## [TASK REQUIREMENTS]
#1 Using the text passage on the persecution of Christians, answer these in brief:
(a) Over how many past decades does it say thousands of Christians have been harmed every year?
(b) How old is the post that the writer decided to rerun?
(c) In which country did the massacre described as "recent" take place?
#2 List every number written in digits in the text passage on the persecution of Christians, and state what each one counts according to the passage.

____ TEXT PASSAGE

The Greatest Human Rights Atrocity of Our Time

Here's a sickening statistic: In the past year, over 2,000 church buildings were attacked, looted, and forcibly closed across the globe, and over 5,600 Christians were martyred for believing in and not denying Christ. Nor was last year particularly exceptional. Every year for the past three decades thousands of Christians have been beaten, raped, tortured, martyred, lost their livelihoods or had their property destroyed.

Given the ongoing persecution of Christians around the world I thought I'd rerun a post from a couple of years ago that illustrates this greatest human rights atrocity since the Holocaust. Here it is:

The recent massacre of over 250 worshiping Christians by Muslim terrorists in Sri Lanka is a reminder that the slaughter of Christians is by far the greatest human rights atrocity of our time, and strangely, one about which much of the American media is silent.

________
____ DATA SEGMENT

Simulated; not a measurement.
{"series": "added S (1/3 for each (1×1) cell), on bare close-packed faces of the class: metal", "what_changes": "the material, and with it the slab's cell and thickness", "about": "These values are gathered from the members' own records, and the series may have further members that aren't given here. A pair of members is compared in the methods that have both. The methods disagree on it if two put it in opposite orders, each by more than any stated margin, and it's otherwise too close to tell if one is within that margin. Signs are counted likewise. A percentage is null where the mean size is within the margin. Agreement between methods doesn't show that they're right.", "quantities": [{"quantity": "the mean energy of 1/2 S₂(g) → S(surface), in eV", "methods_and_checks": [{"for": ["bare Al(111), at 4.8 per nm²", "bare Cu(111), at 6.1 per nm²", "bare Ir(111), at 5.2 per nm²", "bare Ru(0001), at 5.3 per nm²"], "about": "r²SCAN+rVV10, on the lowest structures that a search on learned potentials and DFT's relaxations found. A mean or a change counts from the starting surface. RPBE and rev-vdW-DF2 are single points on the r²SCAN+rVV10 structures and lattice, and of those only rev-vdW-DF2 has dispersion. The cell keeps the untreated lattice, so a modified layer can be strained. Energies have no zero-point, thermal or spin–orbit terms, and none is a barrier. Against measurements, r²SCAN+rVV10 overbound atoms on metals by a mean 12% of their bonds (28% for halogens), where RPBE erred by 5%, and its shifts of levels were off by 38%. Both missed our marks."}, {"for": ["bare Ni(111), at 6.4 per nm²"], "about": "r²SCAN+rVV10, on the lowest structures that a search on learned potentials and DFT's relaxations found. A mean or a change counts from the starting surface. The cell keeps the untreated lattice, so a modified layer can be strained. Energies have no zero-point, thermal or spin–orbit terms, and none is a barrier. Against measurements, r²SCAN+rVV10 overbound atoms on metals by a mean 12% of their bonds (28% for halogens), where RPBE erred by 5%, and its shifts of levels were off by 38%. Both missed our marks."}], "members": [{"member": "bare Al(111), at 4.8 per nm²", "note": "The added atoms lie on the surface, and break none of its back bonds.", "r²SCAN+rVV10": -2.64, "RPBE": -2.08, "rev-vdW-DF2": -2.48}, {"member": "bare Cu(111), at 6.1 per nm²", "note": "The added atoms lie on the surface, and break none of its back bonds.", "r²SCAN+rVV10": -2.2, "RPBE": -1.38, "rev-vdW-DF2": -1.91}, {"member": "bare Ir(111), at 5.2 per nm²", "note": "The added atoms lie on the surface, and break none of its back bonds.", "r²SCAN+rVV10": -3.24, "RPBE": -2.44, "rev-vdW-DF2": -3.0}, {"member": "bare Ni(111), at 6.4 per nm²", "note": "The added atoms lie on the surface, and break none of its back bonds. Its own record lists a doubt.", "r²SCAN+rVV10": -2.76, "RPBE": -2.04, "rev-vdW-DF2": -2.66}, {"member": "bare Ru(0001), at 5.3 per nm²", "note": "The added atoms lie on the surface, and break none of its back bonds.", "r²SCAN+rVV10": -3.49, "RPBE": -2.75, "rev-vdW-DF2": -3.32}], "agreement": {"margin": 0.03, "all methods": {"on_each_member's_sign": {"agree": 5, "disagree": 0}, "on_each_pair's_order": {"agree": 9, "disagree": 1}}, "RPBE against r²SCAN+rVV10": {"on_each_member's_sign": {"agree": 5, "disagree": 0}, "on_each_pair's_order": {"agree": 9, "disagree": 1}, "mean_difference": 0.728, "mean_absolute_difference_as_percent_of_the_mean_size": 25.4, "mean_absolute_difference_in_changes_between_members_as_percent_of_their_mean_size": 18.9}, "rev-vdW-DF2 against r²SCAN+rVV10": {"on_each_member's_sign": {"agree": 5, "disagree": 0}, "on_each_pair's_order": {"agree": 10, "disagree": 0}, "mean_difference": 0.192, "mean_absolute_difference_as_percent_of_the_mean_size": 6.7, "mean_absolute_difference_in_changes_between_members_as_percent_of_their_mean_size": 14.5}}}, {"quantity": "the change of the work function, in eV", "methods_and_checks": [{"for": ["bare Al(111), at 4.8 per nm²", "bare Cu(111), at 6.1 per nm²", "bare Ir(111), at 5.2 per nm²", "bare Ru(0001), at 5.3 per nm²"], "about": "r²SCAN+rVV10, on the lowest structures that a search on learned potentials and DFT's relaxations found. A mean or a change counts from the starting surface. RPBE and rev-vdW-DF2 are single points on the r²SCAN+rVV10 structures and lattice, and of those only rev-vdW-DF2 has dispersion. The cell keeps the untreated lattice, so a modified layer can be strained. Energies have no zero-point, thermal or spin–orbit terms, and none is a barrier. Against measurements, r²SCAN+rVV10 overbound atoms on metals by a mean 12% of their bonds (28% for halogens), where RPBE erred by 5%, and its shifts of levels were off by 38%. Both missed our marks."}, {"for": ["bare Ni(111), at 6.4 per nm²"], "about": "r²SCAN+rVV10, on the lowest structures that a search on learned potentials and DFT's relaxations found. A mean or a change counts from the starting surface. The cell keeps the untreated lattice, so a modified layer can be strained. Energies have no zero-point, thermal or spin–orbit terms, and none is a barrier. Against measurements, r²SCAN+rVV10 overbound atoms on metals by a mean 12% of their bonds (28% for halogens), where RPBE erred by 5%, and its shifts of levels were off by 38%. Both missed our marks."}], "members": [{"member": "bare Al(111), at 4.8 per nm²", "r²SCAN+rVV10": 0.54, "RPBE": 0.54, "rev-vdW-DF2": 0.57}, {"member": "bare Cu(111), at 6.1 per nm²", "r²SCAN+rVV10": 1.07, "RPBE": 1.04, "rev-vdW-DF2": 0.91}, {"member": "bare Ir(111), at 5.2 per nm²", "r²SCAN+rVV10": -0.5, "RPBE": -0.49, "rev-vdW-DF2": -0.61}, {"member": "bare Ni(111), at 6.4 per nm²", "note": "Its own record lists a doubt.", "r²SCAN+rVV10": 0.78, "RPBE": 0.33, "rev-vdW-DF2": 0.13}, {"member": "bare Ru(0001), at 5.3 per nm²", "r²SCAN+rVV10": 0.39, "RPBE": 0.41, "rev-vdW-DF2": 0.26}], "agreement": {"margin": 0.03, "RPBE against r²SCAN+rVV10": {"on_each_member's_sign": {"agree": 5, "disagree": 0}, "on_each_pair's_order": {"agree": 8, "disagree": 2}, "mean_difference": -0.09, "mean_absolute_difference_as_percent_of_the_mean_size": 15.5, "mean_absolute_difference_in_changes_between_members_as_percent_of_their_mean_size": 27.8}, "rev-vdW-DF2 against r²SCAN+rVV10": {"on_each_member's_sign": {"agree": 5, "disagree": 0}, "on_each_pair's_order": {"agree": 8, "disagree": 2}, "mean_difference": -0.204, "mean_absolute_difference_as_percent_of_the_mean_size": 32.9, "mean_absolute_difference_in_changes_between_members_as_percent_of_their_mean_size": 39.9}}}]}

________

## [ANSWERS GIVEN]
#1
(a) Three
(b) A couple of years old
(c) Sri Lanka

#2
- 2,000 ("over 2,000"): church buildings attacked, looted, and forcibly closed across the globe in the past year
- 5,600 ("over 5,600"): Christians martyred in the past year for believing in and not denying Christ
- 250 ("over 250"): worshiping Christians massacred in Sri Lanka